We run so we can eat, right? Okay, okay, I do toss that around here quite frequently because, yes, being a runner entitles us to be a little more gluttonous than our slothy counterparts. BUT at the same time it would be a lie if I said that I only eat crap. And despite all of food gorging stories you share with a rightful amount of pride, wolfing down a whole pizza and ice cream by the pints is pretty cool when ‘earned’, I’m pretty sure 90% of you do too.
It’s a balance thing but it’s also that as runners I feel we fall into the healthier living category, no? In my most recent Competitor.com article: ‘The Runner’s Guide to Eating Out’ I’ve got the line, “Competitive athletes are wise enough to acknowledge that what goes into their mouths has a direct correlation to what their legs can put out.”
Despite those hamburgers larger than our heads and boxes of Pop-Tarts the majority of our diets are made up of ‘better’ choices or at least making sure we DO get in the necessary nutrients to fuel our body right. To fuel us for performance. We are running ‘machines’ not just pretty, cool bodies to look at. Yea, runner bodies are way cooler to look at too, but that’s beside the point.
I’ve talked about my little filling the foundation of your house with the ‘good’ stuff and do what you will with the attic before and that applies here. In tying in with the dining out at restaurants article I wanted to share a little more on what Krista Austin, Ph.D had to say.

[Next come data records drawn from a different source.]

Q: What does r²SCAN give for a (010) slab of N5NbTi2Zr2 (Immm, no. 71) (8.8 Å slab) (remark: doubtful: it includes the strain energy of another functional's geometry)?
A: The surface energy is 1.4 J/m².

Task: estimate the PBEsol result for the neutral point defect Ga_Se (site 1 of 3) in a sheet of Al5Ga3Se4Te4 (32-site supercell) (remark: doubtful).
Answer: net spin moment of the cell 0.333 μB and largest spin moment on one atom 0.032 μB

Task: estimate the PBE result for Hf2N3Zr2 (R3m, no. 160).
Answer: volume 14 Å³ per atom

Q: What does PBE give for a (100) slab of D022 Ga3Ta (7.7 Å slab)?
A: The density of states within about 0.2 eV of the Fermi level is 0.492 states/eV per atom.

Q: What does LDA give for α-SnO (P4/nmm) (under -0.75% of biaxial strain in the (001) plane)?
A: The density of states within about 0.4 eV of the Fermi level is 0.047 states/eV per atom.

Task: estimate the PBE result for a (11-20) slab of trigonal BaSi2 (P-3m1, no. 164) (4.1 Å slab).
Answer: distance between the film's outermost nuclei 2.312 Å

Task: estimate the PBEsol+D3(BJ) result for a (010) slab of Al3As3GaIn2P3 (Cm, no. 8) (18.2 Å slab) (remark: doubtful: it includes the strain energy of another functional's geometry).
Answer: surface energy 1.0 J/m²

Task: estimate the PBE result for the (100) surface of tetragonal SrTiO3 (I4/mcm) (11.1 Å film).
Answer: surface energy 0.9 J/m²

Q: What does r²SCAN give for the neutral point defect Si_Mg in chalcopyrite As2MgSi (relative to the pure elements, supercell of 32 atoms)?
A: The formation energy is 3.2 eV.

Task: estimate the PBEsol result for a two-dimensional (2D) nanosheet of Mo2S3SeTe4W2 (remark: doubtful).
Answer: ionization potential 5.7 eV

Q: What does r²SCAN give for the point defect P_O (site 3 of 3) in O8TiV3 (Cmmm, no. 65) (1-in-16 replacement)?
A: The lattice constant a is 6.299 Å, the lattice constant b is 7.495 Å, the lattice constant c is 5.743 Å, the mean distance from the doped site to its 3 nearest neighbours is 2.340 Å and the change in volume per atom is 14.17 %.

Q: What does PBEsol give for GePt2Si (P21/m, no. 11)?
A: The formation energy is -0.6 eV per atom.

DFT results

formula  space group  functional  main peak of electron energy loss by TDDFT [eV]
PtSiSb  Pbca  time-dependent r2SCAN  19.2
La3Al5O12  Ia-3d  time-dependent r2SCAN  30.2
Al2CS  I-42d  time-dependent r2SCAN  19.2
MgAlSi  Pnma  time-dependent r2SCAN  15.2
Pu2Sn  P63/mmc  time-dependent r2SCAN  14.0
URuSb2  P4/nmm  time-dependent r2SCAN  17.3
Ti6BN3  P21/m  time-dependent r2SCAN  21.7
MnPtAl  P63/mmc  time-dependent r2SCAN  21.3
Mn5Si3-type Ti5Si3  -  time-dependent r2SCAN  18.7
K3LiIrO4  C2/c  time-dependent r2SCAN  30.9
W3Si4  I4/mmm  time-dependent r2SCAN  22.6
alpha-Hf  -  time-dependent r2SCAN  18.1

DFT results

Crystal  Space group  Case  Method  Remark  Result  measured
Cr1 Mo1 N2  P4/mmm  -  HSE06 hybrid DFT  doubtful  net magnetic moment μ 0.27 μB/atom  -
InAlS2Se  Cmc21  -1.5% biaxial strain in the (010) plane  DD-r2SCANH  -  calculated band gap 3.27 eV  -
CdO  P63mc  -  HSE06 hybrid DFT  -  absorption edge at α = 10 μm⁻¹ 1.380 eV; reflectivity at 589 nm 16.43 %; index of refraction n for 589 nm light 2.077; imaginary refractive index (589 nm) 0.688; index of refraction n for 193 nm light 1.827; imaginary refractive index (193 nm) 0.611  CdO (rock salt): refractive index = 2.49
MgGeO3  P21/m  +3% uniaxial strain along [010], other dimensions held  SCAN0  -  calculated smallest direct gap 6.084 eV  unstrained MgGeO3 (Pbca): optical gap = 5.68 eV (polycrystal, 295 K, diffuse reflectance)
Cr7Ga  I4/mmm  -  DFT (PBEsol)  doubtful  net magnetic moment μ 0.29 μB/atom  -
Cu2 Si2 Zn1  C2/m  biaxially strained by +2% in the (001) plane  r2SCAN meta-GGA  doubtful  E_strain 5.900 meV atom⁻¹  -
ZrMo2O8  P-3m1  at 4.5 GPa  HSE06+BSE  -  EB of the lowest-lying direct exciton 0.850 eV; energy of the lowest optically active exciton 3.713 eV; refractive index at 589 nm including excitonic effects 2.351  -
In5P3Sb2  Imm2  +4.5% biaxial strain in the (001) plane  HSE06 hybrid DFT  -  calculated smallest direct gap 0.312 eV  -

DFT results

| Crystal | Space group | Theory | Formation energy [eV atom⁻¹] |
|---|---|---|---|
| CaBaTi2O6 | P4/mmm | MACE-MPA-0 (machine-learned potential) | -3.23 |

* Athletes Aim for Intuitive Eating: Austin stresses that the aim is to listen to your body when gauging how much is enough, “Athletes should always remember to gauge their hunger to help control the volume of food that they eat-if you’re hungry eat and as you get full-stop!” In being a runner part of our JOB is being better attuned to reading the signals from our body, right, we do that all the time in training. For many, listening to those hunger/full cues from your brain is tricky because growing up and our environments/society has skewed our perceptions of hunger, satiety, appetite, cravings, boredom eating, and all of that jazz.
* Runner Entitlement: Here’s what I was talking about in filling that attic and being ‘entitled’ to eating more freely than most. “My policy is that at least once a week every athlete should have a “fun meal” where they don’t think too much about what they are eating and just enjoy fun food-the key is to watch the portion sizes,” says Austin. Win goes to the runners here, bring on the food trough. Juuuust kidding.
* Calories CAN Get Sneaky: Okay, here is where I will admit to being downright floored at some of the nutritional stats of restaurants. Krista and I both agree on that one, are they injecting straight lard into some of those dishes to get stats that high?! Sure, now and then eating totally blasé on stats is fine, but if you do make it a habit of going out to eat you might want to school up on the nutritional stats of some of those restaurants. You don’t need to obsess, but just have a little awareness.
* Gluten Intolerant Folks: “Gluten intolerance athletes can go to restaurants like PF Changs or Red Robin that highlight their GF options but if you don’t know whether the food is GF or not, first start by asking if the restaurant knows and then if you must really eat without knowledge just try to ask for food items that we know are GF such as fajitas with corn tortillas or salads with meat on top etc.,” explains Austin. Amy Yoder Begley is a big fan of PF Chang’s especially when traveling for races; she also warns that if you don’t know of something is GF you REALLY need to be careful of cross-contamination in the kitchen. [I did a whole post on more GF living advice.]
* Race Travel: Revisit the article I wrote because it addresses this more in detail, but basically DO NOT try something new the day before or the day of a race, People. We know better…nothing worse than a burrito induced port-a-potty disaster mid-race, no??
* What Can Your Plate Do For YOU and you the RUNNER?: It’s the yin and yang of being a PERSON but also a RUNNER. You want both parts to feel fulfilled and satisfied, “Ask yourself when choosing menu items, 1)what will the food do for me? Is it going to refill my glycogen stores, help me recover from training, help me obtain the body composition I desire? and then 2) does it contain foods that will make me fill satisfied so I don’t then go for other foods later when I’m not even hungry just because I didn’t like what I ate,” explains Austin.
Runners and nutrition is an interesting topic to put it bluntly. It shouldn’t be as ridiculous as it is sometimes, but such is the nature of the beast. Keep things from erring on the side of driving yourself insane; the best runners I know are adept at finding the balance of person and runner.
Enjoy the entitlement that being a calorie-furnace runner but still be mindful of the times when you’re eating to perform.
1) Do you go out to eat very often? If so, what are some of your favorite spots?
2) When you do go out to eat, what kinds of things do you seek out? How do you balance the person and the runner?
3) What is your stance on having nutritional information available on more and more restaurant menus either online or on site?
I think having them available online or if you ask for them at the place is good; I don’t think necessarily on the full menu only because at the same time if you don’t want to feel guilty on something you shouldn’t feel forced into that guilt. Lol.
4) If you’re gluten intolerant, what are some of your favorite restaurants?